How to show the minimal value of $\frac{(a+b)^2}{\sqrt{a^2-1}+\sqrt{b^2-4}}$ is 6?

Question

I use mathematical analysis to show the minimal value of $\frac{\left(a + b\right)^{2}}{\,\sqrt{\, a^{2} - 1\,}\, + \,\sqrt{\, b^{2} - 4\,}\,}\left(a > 1\,,\ b >2\right)$ is $6$, but how to show this only by the math knowledge in high school ?

Answer 1

Consider $$f=\frac{(a+b)^2}{\sqrt{a^2-1}+\sqrt{b^2-4}}$$ compute the derivatives and simplify to get $$\frac{\partial f}{\partial a}=\frac{(a+b) \left(2 \sqrt{a^2-1} \sqrt{b^2-4}+a^2-a b-2\right)}{\sqrt{a^2-1} \left(\sqrt{a^2-1}+\sqrt{b^2-4}\right)^2}\tag 1$$ $$\frac{\partial f}{\partial b}=\frac{(a+b) \left(2 \sqrt{a^2-1} \sqrt{b^2-4}-a b+b^2-8\right)}{\sqrt{b^2-4} \left(\sqrt{a^2-1}+\sqrt{b^2-4}\right)^2}\tag 2$$ and set them equal to $0$. So, we are left with $$2 \sqrt{a^2-1} \sqrt{b^2-4}+a^2-a b-2=0 \tag 3$$ $$2 \sqrt{a^2-1} \sqrt{b^2-4}-a b+b^2-8=0\tag 4$$ Subtract $(4)$ from $(3)$ to get $$a^2-b^2+6=0 \implies b=\sqrt{a^2+6}\tag 5$$ Replace in $(3)$ to get $$a^2-\sqrt{a^2+6} a+2 \sqrt{a^2-1} \sqrt{a^2+2}-2=0 \tag 6$$ Now, tedious multiple squaring would lead to $a=\sqrt 2$ and to the result.

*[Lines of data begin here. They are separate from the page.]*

Calculated properties

When the W Σ9(114) GB with P and C interstitials at sites 1 and 3, respectively is calculated with r²SCAN, the grain boundary segregation energy per defect is -2.32 eV, the specific grain-boundary energy is -0.87 J/m2 and the GB excess volume is 0.824 angstrom. When a Σ11(113) GB in Co with interstitial H at site 1 is calculated with r2SCAN (VASP, grain ang: 14, mesh ang: 45, relaxed ang: 9), the grain boundary segregation energy per defect is -0.1 eV. When the molybdenum Σ19(116) boundary with O incorporated interstitially at position no. 2 is calculated with r2SCAN (our DFT code, on a learned potential's structure), the specific GB resistivity γ is 0.971 fΩ m². When a Σ11(332) grain boundary in Rh, second form, with C in hole 1 and H in hole 2 and S for its roomy atom and C for its tight atom is calculated with r2SCAN (our DFT code, on a learned potential's structure, mesh ang: 45), the grain boundary segregation energy per defect is -0.3 eV and the specific grain-boundary energy is 0.89 J/m2. We ran r2SCAN (our DFT code, on a learned potential's structure, mesh ang: 32) on the Ru (101̄1) GB with V_Ru (loose site) and found that its grain boundary segregation energy per defect is 0 eV. When Cu Σ11(113) GB + C_i (site 1) + C_i (site 3) in a ×3 cell is calculated with r2SCAN (VASP, on a learned potential's structure, coarse mesh), the grain boundary segregation energy per defect is -0.7 eV and the specific grain-boundary energy is -0.34 J/m2. We ran r²SCAN on Si-site In at the junction of amorphous Ti₀.₅₀Si₀.₅₀ with Si (sample no. 19, layer 2, site no. 4, local environment: 1 Ti, 4 Si) and found that its V_doped − V_undoped is 7.42 Å³, its residual energy (dopant removed) is 0.00047 eV and its residual volume change after dopant removal (absolute value) is 0.0089 Å³. When Si-site Al at the junction of amorphous Ti₀.₅₀Si₀.₅₀ with Si (sample no. 23, layer 1, site no. 1, local environment: 1 Ti, 4 Si) is calculated with HSE06 (VASP, unrelaxed), the segregation energy with respect to a bulk site is -1.13 eV and the electron barrier height shift is 0.258 eV. When a Σ13(320) grain boundary in Rh with O for its tight atom is calculated with r2SCAN (CP2K, on a learned potential's structure, mesh ang: 28, transmission mesh ang: 130), the specific GB resistivity γ is 0.359 fΩ m². We ran BEEF-vdW (VASP, spin orbit: False, vacuum ang: 15) on O₂ on an O-precovered Ru monolayer on Re(0001) (1/4 ML O) and found that its energy barrier for O₂ dissociation is 0.00 eV, its dissociative adsorption energy of O₂ is -3.79 eV and its initial work function before O₂ adsorbs is 5.35 eV. When oxygen on a monolayer of Ti on Re(0001) at +3% strain is calculated with HSE06 (our DFT code, free layers: 2, layers: 4, spin orbit: False), the Ead of O at 1/4 ML coverage is -6.94 eV and the Φ(1/4 ML) − Φ(clean) is 0.12 eV. We ran r²SCAN on substitutional Sn on Si site 2 of plane 3, with 4 Si nearest neighbors, in sample 2 of an amorphous Mo₀.₃₃Si₀.₆₇ contact to Si and found that its V_doped − V_undoped is 6.62 Å³, its residual energy (dopant removed) is 6e-05 eV and its residual volume change after dopant removal (absolute value) is 0.30 Å³. We ran BEEF-vdW (VASP, cutoff ev: 600, free layers: 3, k points: 12, layers: 6, spin orbit: False) on oxygen on a monolayer of Zn on Os(0001) and found that its Ead of O at 1/4 ML coverage is -1.82 eV and its perpendicular O vibrational frequency at 1/4 ML is 402 1/cm. When Ge hopping along Si²⁺-O-C(for Si³⁺) at a Si(110)/SiO2 interface, model D (across 12: Si-O-Si 134°) is calculated with r2SCAN (VASP, relaxed, arrangements: 3), the formation energy with respect to the atom in crystalline silicon is 2.42 eV. When an oxygen adlayer on a Ni(111) slab strained by +10.5% is calculated with the mean of r2SCAN and BEEF-vdW, the Ead of O at 1/4 ML coverage is -2.79 eV, the perpendicular O vibrational frequency at 1/4 ML is 360 1/cm and the surface–subsurface layer swap energy with adsorbed O is 0.00 eV per atom. We ran HSE06 + spin-orbit coupling on Al_Ge at film site 17 of the a-Ti₀.₅₀(Si,Ge)0.50/Si₀.₅Ge₀.₅ contact (wide sample 3, neighbors: 5 Ti, 1 Ge, 3 Si) and found that its segregation energy with respect to a bulk site is -0.65 eV and its electron barrier height shift is 0.008 eV. When sample 1 of the contact of amorphous Ti₀.₅₀(Si,Ge)0.50 on Si₀.₅Ge₀.₅ with Ge replaced by C at plane 4, site 3 (2 Ge and 2 Si neighbours) is calculated with r²SCAN, the V_doped − V_undoped is -16.5 Å³, the residual energy (dopant removed) is 0.0016 eV and the residual volume change after dopant removal (absolute value) is 0.013 Å³. When the Mo Σ3(111) GB with interstitial C at site 1 is calculated with r²SCAN, the grain boundary segregation energy per defect is -2.16 eV and the GB excess volume is 0.450 angstrom. We ran ωB97M-V (PySCF, basis: jul-cc-pV(5+d)Z) on gas-phase H₂(H₃C)Si–OH and found that its E(products) − E(reactants) for reaction with one F atom is -1.214 eV. We ran the mean of r2SCAN and BEEF-vdW on O on Ir/Ru/Ir(111) (ε = +4%) and found that its Ead of O at 1/4 ML coverage is -1.87 eV, its E_ads(O) from 1/4 to 1/2 ML is -1.20 eV and its surface–subsurface layer swap energy with adsorbed O is -0.20 eV per atom. We ran the mean of r2SCAN and BEEF-vdW on oxygen on Pt(111) at +5% strain and found that its Ead of O at 1/4 ML coverage is -1.48 eV, its E_ads(O) from 1/4 to 1/2 ML is -1.10 eV, its differential adsorption energy of oxygen on going from 1/2 to 1 monolayer is -0.14 eV, its Φ(1/4 ML) − Φ(clean) is 0.15 eV and its surface–subsurface layer swap energy with adsorbed O is 0.00 eV per atom. When an oxygen adlayer on a Mo(110) slab strained by +1.6% is calculated with the mean of r2SCAN and BEEF-vdW, the Ead of O at 1/4 ML coverage is -4.30 eV, the perpendicular O vibrational frequency at 1/4 ML is 474 1/cm and the surface–subsurface layer swap energy with adsorbed O is 0.00 eV per atom. We ran kinetic Monte Carlo on the mean of r2SCAN and BEEF-vdW on oxygen on a monolayer of Ru on Pt(111), after 3 L of O2 at 600 K and found that its oxygen coverage is 0.20 ML. When Si hopping along Si²⁺-O-Si⁴⁺ at a Si(110)/SiO2 interface, model A (across 2: Si-O-Si 128°) is calculated with HSE06, the formation energy with respect to the atom in crystalline silicon is 3.49 eV, the E_final − E_initial for the jump is 0.380 eV and the migration barrier is 1.63 eV.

{"compound": "the reaction Ru(PhEt)* → Ru(cyclo[C(CHCH3)CHCHCHCHCH])* + H* on Ru(0001)", "system": "PhEt: ethylbenzene", "method": "harmonic transition-state theory on r²SCAN+rVV10//rev-vdW-DF2", "remark": "the same calculation in rev-vdW-DF2 missed its lab check on barriers", "log10 of the forward rate coefficient in s⁻¹ at 200 °C": 6.1, "log10 of the forward rate coefficient in s⁻¹ at 300 °C": 7.2, "log10 of the forward rate coefficient in s⁻¹ at 400 °C": 8.0, "log10 of the reverse rate constant in s⁻¹ at 300 °C, per site at unit coverages": 0.1}
{"compound": "H2* -> 2 H* on Si-terminated CoSi2(111)", "method": "harmonic transition-state theory on rev-vdW-DF2", "remark": "this method missed its lab check on barriers; the saddle is mainly another motion than the bond's breaking", "log10 of the forward rate coefficient in s⁻¹ at 200 °C": 5.0, "log10 of the forward rate coefficient in s⁻¹ at 300 °C": 6.0, "log10 of the forward rate coefficient in s⁻¹ at 400 °C": 6.7, "log10 of the reverse rate constant in s⁻¹ at 300 °C, per site at unit coverages": 3.9, "reactive sticking coefficient at 300 °C (log10)": -5.2}
{"compound": "TiF2* + H* → TiF* + HF* on the Si-terminated C49-TiSi2(021) surface (lattice parameters a < c < b)", "method": "harmonic transition-state theory on optB88-vdW//rev-vdW-DF2", "remark": "the same calculation in rev-vdW-DF2 missed its lab check on barriers; the surface itself rearranges; the saddle is only one stage's, and another may be higher; DFT didn't follow the whole path", "lg(k_f/s⁻¹) at 200 °C, site-normalised, unit coverages": -5.6, "lg(k_f/s⁻¹) at 300 °C, site-normalised, unit coverages": -2.2, "lg(k_f/s⁻¹) at 400 °C, site-normalised, unit coverages": 0.1}
{"compound": "H loss from CH2NH2* to give CH2NH* and H* on the Si-terminated (210) facet of HfSi (axis convention b < c < a)", "method": "harmonic transition-state theory on RPBE//rev-vdW-DF2", "log10 of the forward rate coefficient in s⁻¹ at 200 °C": 3.9, "log10 of the forward rate coefficient in s⁻¹ at 300 °C": 5.5, "log10 of the forward rate coefficient in s⁻¹ at 400 °C": 6.6, "log10 of the reverse rate constant in s⁻¹ at 300 °C, per site at unit coverages": 4.5}
{"compound": "bond scission in adsorbed SiHOC(CH3)(CHC(CH3)(O)) yielding the adsorbates SiOC(CH3)(CHC(CH3)(O)) and H on the Si-terminated (011) facet of PtSi (cell edges b < a < c)", "method": "harmonic transition-state theory on r²SCAN+rVV10//rev-vdW-DF2", "remark": "the same calculation in rev-vdW-DF2 missed its lab check on barriers", "log10 of the forward rate coefficient in s⁻¹ at 200 °C": 6.9, "log10 of the forward rate coefficient in s⁻¹ at 300 °C": 8.1, "log10 of the forward rate coefficient in s⁻¹ at 400 °C": 8.9, "log10 of the reverse rate constant in s⁻¹ at 300 °C, per site at unit coverages": 6.8}
{"compound": "the reaction CCN* → C2* + N* on Ir(111)", "method": "harmonic transition-state theory on rev-vdW-DF2", "remark": "this method missed its lab check on barriers", "log10 of the forward rate coefficient in s⁻¹ at 200 °C": -12.8, "log10 of the forward rate coefficient in s⁻¹ at 300 °C": -8.5, "log10 of the forward rate coefficient in s⁻¹ at 400 °C": -5.4, "log10 of the reverse rate constant in s⁻¹ at 300 °C, per site at unit coverages": -2.8}
{"compound": "cyclo[CH2CH2CH2CH2CH2CH2CH2CH2]* → cyclo[CH2CH2CH2CH2CH2CH2CH2CH]* + H* on Rh(211)", "method": "harmonic transition-state theory on RPBE//rev-vdW-DF2", "remark": "the reactant is unbound in this method, so this means little", "log10 of the forward rate coefficient in s⁻¹ at 200 °C": 8.5, "log10 of the forward rate coefficient in s⁻¹ at 300 °C": 9.3, "log10 of the forward rate coefficient in s⁻¹ at 400 °C": 9.9}
{"compound": "Co(tmeda)Cl2 + Al(CH3)2 → Co(tmeda)Cl + Al(CH3)2Cl with each species adsorbed on Al/Co-terminated CoAl(110)", "system": "tmeda: tetramethylethylenediamine", "method": "harmonic transition-state theory on r²SCAN+rVV10//rev-vdW-DF2", "remark": "the same calculation in rev-vdW-DF2 missed its lab check on barriers; the energy of spin polarization is rev-vdW-DF2's; may be too high, as its change with spin is borrowed; only an estimate, as no saddle converged; the slab's lower magnetic state isn't used", "lg(k_f/s⁻¹) at 200 °C, site-normalised, unit coverages": 11.0, "lg(k_f/s⁻¹) at 300 °C, site-normalised, unit coverages": 10.9, "lg(k_f/s⁻¹) at 400 °C, site-normalised, unit coverages": 10.8, "log10 of the reverse rate constant in s⁻¹ at 300 °C, per site at unit coverages": 4.2}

Calculations on monoclinic YBS3 (C2/m) (ε_biax = +2.25% in the (001) plane, all other strains zero) with r2SCAN+D3(BJ)-ATM yield a strain energy Es of 10.91 meV per atom and a mean biaxial stress (tension positive) of 4.132 GPa.
With rSCAN, we obtain for orthorhombic B2NP (Pmc2_1) (under biaxial strain of +3.6% in the (001) plane) a strain energy Es of 40.55 meV per atom and a mean biaxial stress (tension positive) of 19.65 GPa.
With SG4, we obtain for tetragonal GaAl4N2P3 (I-4m2) (under biaxial strain of +1.6% in the (001) plane) a strain energy Es of 3.376 meV per atom and a mean biaxial stress (tension positive) of 2.212 GPa.
Calculations on Al3PAs2 (I-4m2) (-2% biaxial strain in the (001) plane) with DFT-PBEsol yield a strain energy Es of 6.617 meV per atom and a mean biaxial stress (tension positive) of -2.442 GPa.
Calculations on tetragonal B2PAs (P-4m2) (under biaxial strain of +1.5% in the (100) plane) with GFN1-xTB (tight binding) yield a strain energy Es of 6.613 meV per atom and a mean biaxial stress (tension positive) of 5.497 GPa.
With DFT-r2SCAN, we obtain for α-SnS (Pnma) (under biaxial strain of +3% in the (100) plane) a strain energy Es of 9.219 meV per atom and a mean biaxial stress (tension positive) of 1.831 GPa.
With DFT-r2SCAN, we obtain for MgY4Se7 (Cm) (+3% uniaxial strain along [010]) (remark: doubtful: the cells may differ in a second way, such as a distortion that only some of them made, so their differences needn't come from the stated change) a strain energy Es of 8.299 meV per atom and a uniaxial stress σ (positive in tension) of 3.261 GPa.
Calculations on tetragonal ordered Mg0.5Zn0.5Te (P-4m2) (under biaxial strain of -1.5% in the (001) plane) with PET-OMAD-S+D3(BJ) (machine-learned potential) yield a strain energy Es of 1.967 meV per atom and a mean biaxial stress (tension positive) of -0.725 GPa.
With N12, we obtain for SiN2 (Pa-3) (+2% uniaxial strain along [111], other dimensions held) a strain energy Es of 7.439 meV per atom and a uniaxial stress σ (positive in tension) of 17.15 GPa.
With DFT-PBEsol, we obtain for argutite (GeO2) (under uniaxial strain of +0.8% in the [110] direction) a strain energy Es of 0.680 meV per atom and a uniaxial stress σ (positive in tension) of 3.187 GPa.
Calculations on cubic Sr2AlNbO6 (Fm-3m) (under uniaxial strain of +3% in the [111] direction) with r2SCAN+D3(BJ)+SOC yield a strain energy Es of 9.995 meV per atom and a uniaxial stress σ (positive in tension) of 9.032 GPa.
Calculations on Ga3Al2AsSb4 (R3m) (-2.4% uniaxial strain along [0001]) with DFT-r2SCAN yield a strain energy Es of 5.344 meV per atom and a uniaxial stress σ (positive in tension) of -2.549 GPa.
Calculations on orthorhombic Mg3SSe2 (Immm) (under biaxial strain of -2% in the (001) plane) with DFT-r2SCAN yield a strain energy Es of 8.022 meV per atom and a mean biaxial stress (tension positive) of -3.355 GPa.
With MACE-MPA-0 (machine-learned potential), we obtain for Cs3TaS2Se2 (Fmm2) (-2% biaxial strain in the (001) plane) a strain energy Es of 3.480 meV per atom and a mean biaxial stress (tension positive) of -0.724 GPa.
Calculations on K2NiF4-type Ca2SiO4 (+2.4% strain along the [110] axis, no transverse cell relaxation) with r2SCAN+D4 yield a strain energy Es of 6.288 meV per atom and a uniaxial stress σ (positive in tension) of 7.744 GPa.
Calculations on Na2LiInBr2Cl4 (P1) (-0.8% uniaxial strain along [100]) with DFT-r2SCAN yield a strain energy Es of 0.171 meV per atom and a uniaxial stress σ (positive in tension) of -0.257 GPa.
With r2SCAN-L, we obtain for tetragonal ordered In0.5Ga0.5As0.5P0.5 (P-4m2) (+1.5% strain along the [001] axis, no transverse cell relaxation) a strain energy Es of 2.315 meV per atom and a uniaxial stress σ (positive in tension) of 1.685 GPa.
With GFN1-xTB (tight binding), we obtain for monoclinic Mo3SSe4Te (Cm) (under biaxial strain of -1.2% in the (100) plane) (remark: doubtful: it relaxed to a cell whose proportions differ from the given one's by over 8%) a strain energy Es of 1.957 meV per atom and a mean biaxial stress (tension positive) of -1.383 GPa.
Calculations on rhombohedral ordered AlP0.25As0.25Sb0.5 (R3m) (+2.4% shear, axes [1-100] and [11-20]) with r2SCAN+rVV10 yield a strain energy Es of 1.879 meV per atom and a shearing stress (τ) of 0.995 GPa.
With r2SCAN+SOC, we obtain for orthorhombic CuInSSe (I2_12_12_1) (-2.25% strain along the [001] axis, no transverse cell relaxation) a strain energy Es of 3.249 meV per atom and a uniaxial stress σ (positive in tension) of -2.046 GPa.
Calculations on trigonal ordered Ga0.5Al0.5Sb (P3m1) (under uniaxial strain of +2% in the [0001] direction) with DFT-r2SCAN yield a strain energy Es of 3.934 meV per atom and a uniaxial stress σ (positive in tension) of 2.186 GPa.
With PET-OMat-S (machine-learned potential), we obtain for orthorhombic NbZr2C (Cmcm) (ε_biax = +3% in the (010) plane, all other strains zero) a strain energy Es of 28.44 meV per atom and a mean biaxial stress (tension positive) of 8.403 GPa.
With PET-OMat-S+D3(BJ) (machine-learned potential), we obtain for rhombohedral ordered In0.25Ga0.75Te0.5Se0.5 (R3m) (ε_biax = +1% in the (0001) plane, all other strains zero) a strain energy Es of 1.547 meV per atom and a mean biaxial stress (tension positive) of 0.863 GPa.
With DFT-r2SCAN, we obtain for orthorhombic Zn3TeS2 (I2_12_12_1) (ε_biax = +3% in the (001) plane, all other strains zero) (remark: doubtful: two programs disagree under PBEsol) a strain energy Es of 16.90 meV per atom.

DFT results

According to r2SCAN, Sr₂Pd₁₅Bi₂ [R-3m, rhombohedral] has a Pd 4d electron count per atom (filled states) of 9.4, a band center ε_4d − EF of occupied Pd states of -2.36 eV, a Bi 6s electron count per atom (filled states) of 1.8, a band center ε_6s − EF of occupied Bi states of -10.81 eV, a Bi 6p electron count per atom (filled states) of 2.9 and a band center ε_6p − EF of occupied Bi states of -4.19 eV.

According to r2SCAN, BaLaPd₂In₄ [Amm2, orthorhombic] has a Ba 5p electron count per atom (filled states) of 5.9, a band center ε_5p − EF of occupied Ba states of -13.81 eV, a La 5d electron count per atom (filled states) of 2.0, a band center ε_5d − EF of occupied La states of -2.39 eV, a La 4f electron count per atom (filled states) of 0.2 and a band center ε_4f − EF of occupied La states of -1.63 eV.

According to r2SCAN, PtAg3 [P4/mmm] has a Pt 5d electron count per atom (filled states) of 9.2, a band center ε_5d − EF of occupied Pt states of -2.43 eV, an Ag 4d electron count per atom (filled states) of 9.9 and a band center ε_4d − EF of occupied Ag states of -4.61 eV.

At the r2SCAN level, VNi7Sb2As2 [I4/mmm] shows a Sb 5p electron count per atom (filled states) of 3.3, a band center ε_5p − EF of occupied Sb states of -3.85 eV, an As 4s electron count per atom (filled states) of 1.7, a band center ε_4s − EF of occupied As states of -11.64 eV, an As 4p electron count per atom (filled states) of 3.7 and a band center ε_4p − EF of occupied As states of -3.99 eV.

According to r²SCAN+rVV10, AuOsBr6 [C2/m] has an Au 5d electron count per atom (filled states) of 9.4, an Au 5d-band center vs. VBM (occupied states) of -3.60 eV, an Os 5d electron count per atom (filled states) of 6.3, an Os 5d-band center vs. VBM (occupied states) of -3.01 eV, a Br 4p electron count per atom (filled states) of 5.2 and a Br 4p-band center vs. VBM (occupied states) of -2.92 eV.

At the r2SCAN level, V₂Pd₉Sb [P4/mmm, tetragonal] shows a V 3d electron count per atom (filled states) of 3.6, a band center ε_3d − EF of occupied V states of -1.88 eV, a Pd 4d electron count per atom (filled states) of 9.3, a band center ε_4d − EF of occupied Pd states of -3.10 eV, a Sb 5s electron count per atom (filled states) of 1.6 and a band center ε_5s − EF of occupied Sb states of -10.00 eV.

According to r2SCAN, CdSnGeO5 [C2/c] has a Cd 4d electron count per atom (filled states) of 10, a Cd 4d-band center vs. VBM (occupied states) of -6.17 eV, a Sn 5s electron count per atom (filled states) of 0.6, a Sn 5s-band center vs. VBM (occupied states) of -6.48 eV, a Sn 5p electron count per atom (filled states) of 0.9 and a Sn 5p-band center vs. VBM (occupied states) of -3.82 eV.

According to r²SCAN+rVV10, BaHfSe3 [P-1] has a Ba 5p electron count per atom (filled states) of 6.0, a Ba 5p-band center vs. VBM (occupied states) of -13.19 eV, a Hf 5d electron count per atom (filled states) of 2.7, a Se 4p electron count per atom (filled states) of 4.8 and a Se 4p-band center vs. VBM (occupied states) of -2.33 eV.

At the r2SCAN level, HfZr5Ga3 [P63/mcm] shows a Ga 4p electron count per atom (filled states) of 2.4 and a band center ε_4p − EF of occupied Ga states of -2.16 eV.

At the r2SCAN level, AuGa [Pnma, orthorhombic] shows an Au 5d electron count per atom (filled states) of 9.5, a band center ε_5d − EF of occupied Au states of -5.50 eV, a Ga 4s electron count per atom (filled states) of 1.3, a band center ε_4s − EF of occupied Ga states of -6.60 eV, a Ga 4p electron count per atom (filled states) of 2.2 and a band center ε_4p − EF of occupied Ga states of -4.29 eV.

At the r2SCAN level, Na₂Cu₂ZrS₄ [C2/m, monoclinic] shows a Cu 3d electron count per atom (filled states) of 9.7, a Cu 3d-band center vs. VBM (occupied states) of -2.54 eV, a Zr 4d electron count per atom (filled states) of 2.7, a S 3p electron count per atom (filled states) of 4.9 and a S 3p-band center vs. VBM (occupied states) of -3.84 eV.

According to r2SCAN, ScMgPdAg [F-43m] has a Sc 3d electron count per atom (filled states) of 1.9, a band center ε_3d − EF of occupied Sc states of -2.06 eV, a Pd 4d electron count per atom (filled states) of 9.4, a band center ε_4d − EF of occupied Pd states of -3.23 eV, an Ag 4d electron count per atom (filled states) of 9.8 and a band center ε_4d − EF of occupied Ag states of -5.53 eV.

At the r2SCAN level, La5Sn11 [Immm] shows a Sn 5p electron count per atom (filled states) of 2.5 and a band center ε_5p − EF of occupied Sn states of -2.10 eV.

At the r²SCAN+rVV10 level, BaCeAgSe₂S [Cmcm, orthorhombic] shows an Ag 4d electron count per atom (filled states) of 9.7, an Ag 4d-band center vs. VBM (occupied states) of -4.86 eV, a Ba 5p electron count per atom (filled states) of 6.0, a Ba 5p-band center vs. VBM (occupied states) of -13.73 eV, a Ce 5d electron count per atom (filled states) of 1.9 and a Ce 4f electron count per atom (filled states) of 1.3.

At the r2SCAN level, PbRh₂(SeO₃)₄ [P1, triclinic] shows a Pb 6s electron count per atom (filled states) of 1.9, a Pb 6s-band center vs. VBM (occupied states) of -6.38 eV, a Pb 6p electron count per atom (filled states) of 0.8, a Pb 6p-band center vs. VBM (occupied states) of -3.98 eV, a Rh 4d electron count per atom (filled states) of 7.2 and a Rh 4d-band center vs. VBM (occupied states) of -2.08 eV.

According to r²SCAN+rVV10, K₄Ce₃PuSe₈ [R-3m, rhombohedral] has a K 3p electron count per atom (filled states) of 6.0, a K 3p-band center vs. VBM (occupied states) of -14.37 eV, a Ce 5d electron count per atom (filled states) of 1.7, a Ce 4f electron count per atom (filled states) of 1.2, a Ce 4f-band center vs. VBM (occupied states) of -0.25 eV and a Pu 6d electron count per atom (filled states) of 2.0.

At the r2SCAN level, BaCu₂Sb₂ [I4/mmm, tetragonal] shows a Sb 5p electron count per atom (filled states) of 4.2 and a band center ε_5p − EF of occupied Sb states of -3.26 eV.

According to r2SCAN, ZrTi₆Bi₆ [P6/mmm, hexagonal] has a Bi 6p electron count per atom (filled states) of 3.6 and a band center ε_6p − EF of occupied Bi states of -3.69 eV.

According to r²SCAN+rVV10, Ba2PrInSe5 [Cmc21] has a Ba 5p electron count per atom (filled states) of 6.0, a Ba 5p-band center vs. VBM (occupied states) of -12.16 eV, a Pr 5d electron count per atom (filled states) of 1.9, an In 5s electron count per atom (filled states) of 1.0, an In 5s-band center vs. VBM (occupied states) of -5.78 eV and an In 5p electron count per atom (filled states) of 1.6.

According to r2SCAN, Cu₂Nb₈O₂₁ [C2/m, monoclinic] has a Cu 3d electron count per atom (filled states) of 9.7, a Cu 3d-band center vs. VBM (occupied states) of -0.75 eV, a Nb 4d electron count per atom (filled states) of 2.5, a Nb 4d-band center vs. VBM (occupied states) of -5.93 eV, an O 2p electron count per atom (filled states) of 4.8 and an O 2p-band center vs. VBM (occupied states) of -4.73 eV.

According to r²SCAN+U, Mn₂VO₄(OH) [Pnma, orthorhombic] has a H 1s electron count per atom (filled states) of 0.3 and a H 1s-band center vs. VBM (occupied states) of -7.75 eV.

At the r2SCAN level, Ti₂NbGe₂ [P4/mbm, tetragonal] shows a Ge 4p electron count per atom (filled states) of 3.0 and a band center ε_4p − EF of occupied Ge states of -3.42 eV.

According to r2SCAN, Sc₈CoAu₂ [C2/m, monoclinic] has a Sc 3d electron count per atom (filled states) of 1.9, a band center ε_3d − EF of occupied Sc states of -1.36 eV, a Co 3d electron count per atom (filled states) of 7.9, a band center ε_3d − EF of occupied Co states of -2.09 eV, an Au 5d electron count per atom (filled states) of 9.5 and a band center ε_5d − EF of occupied Au states of -5.33 eV.

At the r²SCAN+rVV10 level, BaZrS₃ [Cc, monoclinic] shows a Ba 5p electron count per atom (filled states) of 6.0, a Ba 5p-band center vs. VBM (occupied states) of -12.60 eV, a Zr 4d electron count per atom (filled states) of 2.7, a S 3p electron count per atom (filled states) of 4.9 and a S 3p-band center vs. VBM (occupied states) of -2.13 eV.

I hope and wish that a simpler solution will appear.

Answer 2

Hint

By AM GM

$$\frac {(a+1)+(a-1)}{2}\gt \sqrt {a^2-1}\Rightarrow a\gt \sqrt {a^2-1}$$ And $$\frac {(b+2)+(b-2)}{2}\gt \sqrt {b^2-4}\Rightarrow b\gt \sqrt {b^2-4}$$

Note that there is no equality because the two terms used can never be equal to each other.